The tragedy was reported last week (with practically no reference even made to the man’s family click here).
It now appears that 43-year-old road maintenance worker Nuno Santos was the only ‘wage earner’ in his household. Without him his wife and children literally have no idea how they are going to afford to eat, let alone anything else.
Marta, Nuno’s widow, received a letter of condolence from Eduardo Cabrita, the minister being transported in the BMW which collided with her husband on the A6 motorway.
She also received a call to the same effect from an assistant in the office of the President.
But “no one asked her if she needed help”, writes Correio da Manhã – seemingly the only national newspaper to have sounded this woman out.
“No one wanted even to know if we had the money to pay for the funeral”, Marta tells the paper.
A televised interview with Marta is going to be broadcast much later tonight, but the bottom line is that she has no idea how to face the future.
“Nuno was my husband, my best friend. He was a wonderful father, he lived for the family, for his daughters”, she tells the paper.
She and her children “still wait for the door to open” in the evenings. “It’s as if we think he is going to arrive; sit down on the sofa and tell us all about his day…”
The whole episode surrounding Mr Santos’ death has seemed ‘off’ in some way.
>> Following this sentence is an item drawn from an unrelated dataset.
Calculations on WAu3 (space group Pmmn) with r²SCAN yield a lattice parameter a of 4.661 Å, a b-axis length of 6.006 Å, a lattice constant c of 4.828 Å, a volumetric mass density of 19.04 g cm⁻³, an average nearest-neighbor distance ⟨d_NN⟩ of 2.768 Å and a shortest W–neighbor distance in the first coordination shell of 2.790 Å. With r²SCAN+D3(BJ), we obtain for triclinic ordered Cd0.375Hg0.625O (space group P1) (at a pressure of 8 GPa) a lattice parameter a of 5.935 Å, a b-axis length of 5.963 Å, a lattice constant c of 6.630 Å, a volumetric mass density of 11.22 g cm⁻³, an average nearest-neighbor distance ⟨d_NN⟩ of 2.124 Å and a shortest Cd–neighbor distance in the first coordination shell of 2.256 Å. Calculations on RuRhNi2Cu8 (space group I4/mmm) with r²SCAN yield a lattice parameter a of 3.641 Å, a lattice constant c of 21.33 Å, a volumetric mass density of 9.748 g cm⁻³ and an average nearest-neighbor distance ⟨d_NN⟩ of 2.502 Å. Calculations on rhombohedral SbAlO3 (space group R3m) with HSE yield a lattice parameter a of 5.383 Å, a lattice constant c of 6.785 Å, a volumetric mass density of 5.756 g cm⁻³ and an average nearest-neighbor distance ⟨d_NN⟩ of 1.886 Å. With r²SCAN, we obtain for orthorhombic MoCoNi2Si5 (space group Imm2) a lattice parameter a of 3.789 Å, a b-axis length of 3.791 Å, a lattice constant c of 16.67 Å, a volumetric mass density of 5.723 g cm⁻³ and an average nearest-neighbor distance ⟨d_NN⟩ of 2.314 Å. Calculations on monoclinic Pt2NiAgCo8 (space group P2/m) with GGA-PBEsol yield a lattice parameter a of 5.153 Å, a b-axis length of 3.562 Å, a lattice constant c of 8.149 Å, a volumetric mass density of 12.01 g cm⁻³, an average nearest-neighbor distance ⟨d_NN⟩ of 2.457 Å and a lattice angle β of the conventional cell of 108.1 degrees. With HSE06+D3, we obtain for orthorhombic C13H16Ru (space group P212121) (at a pressure of 8 GPa) a lattice parameter a of 7.114 Å, a b-axis length of 9.985 Å, a lattice constant c of 11.19 Å, a volumetric mass density of 2.285 g cm⁻³, an average nearest-neighbor distance ⟨d_NN⟩ of 1.125 Å and a shortest C–neighbor distance in the first coordination shell of 1.069 Å. In experiments on C13H16Ru (P212121), a = 7.83, b = 11.043, c = 12.354 Å (150 K, diffraction, on the paper's own axes). Calculations on monoclinic W3MoSe4Te4 (space group Cm) (+1% strain applied along the [100] axis) with r²SCAN+D3(BJ) yield a lattice parameter a of 28.57 Å, a b-axis length of 3.415 Å, a lattice constant c of 5.903 Å, a volumetric mass density of 8.694 g cm⁻³, an average nearest-neighbor distance ⟨d_NN⟩ of 2.593 Å and a shortest Mo–neighbor distance in the first coordination shell of 2.538 Å. Calculations on oP10-iron tetraboride (+3% strain applied along the [010] axis) with r²SCAN yield a lattice parameter a of 4.481 Å, a b-axis length of 5.411 Å, a lattice constant c of 2.978 Å, a volumetric mass density of 4.557 g cm⁻³, an average nearest-neighbor distance ⟨d_NN⟩ of 1.781 Å and a shortest Fe–neighbor distance in the first coordination shell of 2.007 Å. When FeB4 (orthorhombic Pnnm) is measured, a = 4.579, b = 5.298, c = 2.999 Å (single crystal X-ray diffraction, on the paper's own axes). Calculations on trigonal NbZrSTe3 (space group P3m1) with r²SCAN+rVV10 yield a lattice parameter a of 3.741 Å, a lattice constant c of 13.23 Å, a volumetric mass density of 6.202 g cm⁻³ and an average nearest-neighbor distance ⟨d_NN⟩ of 2.748 Å. Calculations on NaSn2As2 (space group R-3m) (-0.75% uniaxial strain along [1-100]) with GGA-PBEsol yield a lattice parameter a of 3.984 Å, a lattice constant c of 27.56 Å, a volumetric mass density of 5.366 g cm⁻³, an average nearest-neighbor distance ⟨d_NN⟩ of 2.757 Å, a shortest Sn–neighbor distance in the first coordination shell of 2.679 Å and a distance from tin to the furthest atom in its first coordination sphere of 2.685 Å. As measured, unstrained NaSn2As2 (rhombohedral layered Zintl phase, R-3m) has a = 4, c = 27.562 Å (hexagonal setting, powder XRD). Calculations on rhombohedral Cd3Hg2SSe4 (space group R3m) with r²SCAN yield a lattice parameter a of 4.321 Å, a lattice constant c of 52.88 Å, a volumetric mass density of 6.330 g cm⁻³, an average nearest-neighbor distance ⟨d_NN⟩ of 2.632 Å, a shortest Se–neighbor distance in the first coordination shell of 2.650 Å and a distance from selenium to the furthest atom in its first coordination sphere of 2.677 Å. Calculations on CrPd5P (space group P4/mmm) with GGA-PBEsol yield a lattice parameter a of 3.872 Å, a lattice constant c of 6.755 Å, a volumetric mass density of 10.09 g cm⁻³ and an average nearest-neighbor distance ⟨d_NN⟩ of 2.491 Å. With r²SCAN, we obtain for orthorhombic Ti5Nb (space group Amm2) (-1% strain applied along the [001] axis) a lattice parameter a of 4.422 Å, a b-axis length of 3.286 Å, a lattice constant c of 14.34 Å, a volumetric mass density of 5.297 g cm⁻³, an average nearest-neighbor distance ⟨d_NN⟩ of 2.799 Å and a shortest Nb–neighbor distance in the first coordination shell of 2.791 Å. Calculations on tetragonal Pb6Cd2TeSSe6 (space group I4mm) with r²SCAN yield a lattice parameter a of 6.138 Å, a lattice constant c of 24.11 Å, a volumetric mass density of 7.684 g cm⁻³ and an average nearest-neighbor distance ⟨d_NN⟩ of 2.906 Å. Calculations on InGeP (space group P63mc) with r²SCAN yield a lattice parameter a of 3.667 Å, a volumetric mass density of 5.434 g cm⁻³ and an average nearest-neighbor distance ⟨d_NN⟩ of 2.625 Å. Calculations on Ba3FeSn2O9 (space group P-3m1) (+1.6% uniaxial strain along [11-20]) with r²SCAN yield a lattice parameter a of 5.762 Å, a lattice constant c of 7.048 Å, a volumetric mass density of 6.887 g cm⁻³, an average nearest-neighbor distance ⟨d_NN⟩ of 2.175 Å, a shortest Fe–neighbor distance in the first coordination shell of 1.932 Å and a distance from iron to the furthest atom in its first coordination sphere of 2.006 Å. With HSE, we obtain for Pb2Zn3S5 (space group R3m) (at 1.5 GPa) a lattice parameter a of 3.885 Å, a lattice constant c of 55.94 Å, a volumetric mass density of 5.252 g cm⁻³, an average nearest-neighbor distance ⟨d_NN⟩ of 2.427 Å, a shortest Zn–neighbor distance in the first coordination shell of 2.320 Å and a distance from zinc to the furthest atom in its first coordination sphere of 2.456 Å. With rev-vdW-DF2, we obtain for monoclinic NbPtS2Te2 (space group P2/m) a lattice parameter a of 5.832 Å, a b-axis length of 3.431 Å, a lattice constant c of 6.885 Å, a volumetric mass density of 7.590 g cm⁻³, an average nearest-neighbor distance ⟨d_NN⟩ of 2.561 Å and a lattice angle β of the conventional cell of 105.3 degrees. Calculations on InSb (space group Pmna) (+1.5% uniaxial strain along [001]) with r²SCAN yield a lattice parameter a of 5.780 Å, a b-axis length of 24.53 Å, a lattice constant c of 3.206 Å, a volumetric mass density of 6.914 g cm⁻³, an average nearest-neighbor distance ⟨d_NN⟩ of 3.021 Å and a shortest Sb–neighbor distance in the first coordination shell of 3.016 Å. When unstrained InSb (zinc blende, F-43m) is measured, the density is 5.789 g/cm³. With GGA-PBEsol, we obtain for ScFeC2 (space group Amm2) a lattice parameter a of 3.190 Å, a b-axis length of 4.460 Å, a lattice constant c of 5.776 Å, a volumetric mass density of 5.045 g cm⁻³, an average nearest-neighbor distance ⟨d_NN⟩ of 1.774 Å and a shortest Sc–neighbor distance in the first coordination shell of 2.434 Å. With HSE, we obtain for tetragonal RbCuMnTe2 (space group I-4m2) (-1.2% strain applied along the [001] axis) a lattice parameter a of 4.423 Å, a lattice constant c of 15.24 Å, a volumetric mass density of 5.112 g cm⁻³, an average nearest-neighbor distance ⟨d_NN⟩ of 2.957 Å, a shortest Mn–neighbor distance in the first coordination shell of 2.742 Å and a distance from manganese to the furthest atom in its first coordination sphere of 3.128 Å. With r²SCAN, we obtain for tetragonal CdHgOTe (space group P-4) (-1.5% (001) biaxial strain) a lattice parameter a of 5.754 Å, a lattice constant c of 11.80 Å, a volumetric mass density of 7.764 g cm⁻³, an average nearest-neighbor distance ⟨d_NN⟩ of 2.389 Å, a shortest Cd–neighbor distance in the first coordination shell of 2.202 Å and a distance from cadmium to the furthest atom in its first coordination sphere of 2.227 Å. With GGA-PBEsol, we obtain for trigonal Li2SrSe2 (space group P-3m1) a lattice parameter a of 4.289 Å, a lattice constant c of 7.084 Å, a volumetric mass density of 3.817 g cm⁻³ and an average nearest-neighbor distance ⟨d_NN⟩ of 2.672 Å. Calculations on tetragonal BaMoS4 (space group I41/a) with HSE yield a lattice parameter a of 6.457 Å, a lattice constant c of 16.48 Å, a volumetric mass density of 3.495 g cm⁻³, an average nearest-neighbor distance ⟨d_NN⟩ of 2.352 Å, a shortest S–neighbor distance in the first coordination shell of 2.174 Å and a distance from sulfur to the furthest atom in its first coordination sphere of 2.174 Å. With r²SCAN+D3(BJ), we obtain for C8H8I4 (space group P21/c) (+3% uniaxial strain along [010]) a lattice parameter a of 6.803 Å, a b-axis length of 13.53 Å, a lattice constant c of 8.497 Å, a volumetric mass density of 3.273 g cm⁻³, an average nearest-neighbor distance ⟨d_NN⟩ of 1.345 Å and a shortest I–neighbor distance in the first coordination shell of 2.107 Å. With r²SCAN+D3(BJ), we obtain for C5H7N11O6 (space group P-1) (at 1 GPa) a lattice parameter a of 6.572 Å, a b-axis length of 7.072 Å, a lattice constant c of 11.79 Å, a volumetric mass density of 1.969 g cm⁻³, an average nearest-neighbor distance ⟨d_NN⟩ of 1.173 Å and a shortest O–neighbor distance in the first coordination shell of 1.220 Å. In experiments on C5H7N11O6 (P-1), a = 6.843, b = 7.191, c = 12.012 Å (single crystal, 150 K, single-crystal X-ray diffraction, on the paper's own axes). Calculations on rhombohedral SrBi2SnO6 (space group R3) with HSE yield a lattice parameter a of 6.000 Å, a lattice constant c of 15.24 Å, a volumetric mass density of 7.553 g cm⁻³, an average nearest-neighbor distance ⟨d_NN⟩ of 2.157 Å, a shortest Bi–neighbor distance in the first coordination shell of 2.203 Å and a distance from bismuth to the furthest atom in its first coordination sphere of 2.675 Å. Calculations on ZrTiTe4 (space group P2/m) (-2.4% biaxial strain in the (100) plane) with r²SCAN+D3(BJ) yield a lattice parameter a of 6.711 Å, a b-axis length of 3.794 Å, a lattice constant c of 6.576 Å, a volumetric mass density of 6.442 g cm⁻³, an average nearest-neighbor distance ⟨d_NN⟩ of 2.791 Å and a shortest Zr–neighbor distance in the first coordination shell of 2.851 Å. As measured, ZrTiTe4 (P2/m) has c = 6.55 Å (X-ray diffraction, on the paper's own axes). With r²SCAN+rVV10, we obtain for monoclinic C6H8Cl2N2Pd (space group P2/c) (-1% (010) biaxial strain) a lattice parameter a of 6.862 Å, a b-axis length of 10.38 Å, a lattice constant c of 6.502 Å, a volumetric mass density of 2.280 g cm⁻³, an average nearest-neighbor distance ⟨d_NN⟩ of 1.273 Å and a shortest N–neighbor distance in the first coordination shell of 1.025 Å. In the lab, C6H8Cl2N2Pd (P2/c) shows a = 7.073, b = 10.408, c = 6.702 Å (single crystal, 296 K, single-crystal X-ray diffraction, on the paper's own axes). With r²SCAN, we obtain for rhombohedral PdCu (space group R-3m) (at a pressure of 6 GPa) a lattice parameter a of 2.679 Å, a lattice constant c of 12.54 Å, a volumetric mass density of 10.86 g cm⁻³, an average nearest-neighbor distance ⟨d_NN⟩ of 2.600 Å, a shortest Pd–neighbor distance in the first coordination shell of 2.600 Å and a distance from palladium to the furthest atom in its first coordination sphere of 2.679 Å. With GGA-PBEsol, we obtain for tetragonal NbVF6 (space group I4/mmm) a lattice parameter a of 5.647 Å, a lattice constant c of 7.928 Å, a volumetric mass density of 3.387 g cm⁻³, an average nearest-neighbor distance ⟨d_NN⟩ of 1.988 Å, a shortest Nb–neighbor distance in the first coordination shell of 1.977 Å and a distance from niobium to the furthest atom in its first coordination sphere of 1.996 Å.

Right from the beginning, with two statements coming from the ministry alluding to ‘no signs of works going ahead on the road’, the inference was that the government must appear blameless.
Yet as CM and other news sources have pointed out, there has been no mention of the speed at which Mr Cabrita’s BMW driver was travelling.
In the words of the paper: “there is no doubt that it was going at over 120 kms per hour”.
The signs for this involve “the force of impact; the fact that the driver didn’t see the (road maintenance) worker step out from the central reservation and the fact that the car was travelling on a straight piece of road”.
CM explains that it is “easy” to calculate the speed of the BMW when it hit Mr Santos, “first from the information collected from the ECU of the car (engine control unit)” second “by estimating the speed through motorway CCTV cameras. One can see which minute it passed one of them, and then which minute it passed another. From here it is easy to come to an average. The car that caused the accident was travelling at over 200 kms/ hour”, says the paper. In other words, it was travelling in excess of roughly 80kms/ hour over the legal limit.
CM is often viewed as a “scurrilous rag” but when it comes to situations like these it would seem to be doing exactly what a newspaper should do.
It was CM that reported no-one from the government attending Mr Santos’ funeral last week, too.
According to Marta, she did receive flowers. Not from anyone in an official capacity. They came via a florist, with a message of condolence again from the Minister of Interior Administration.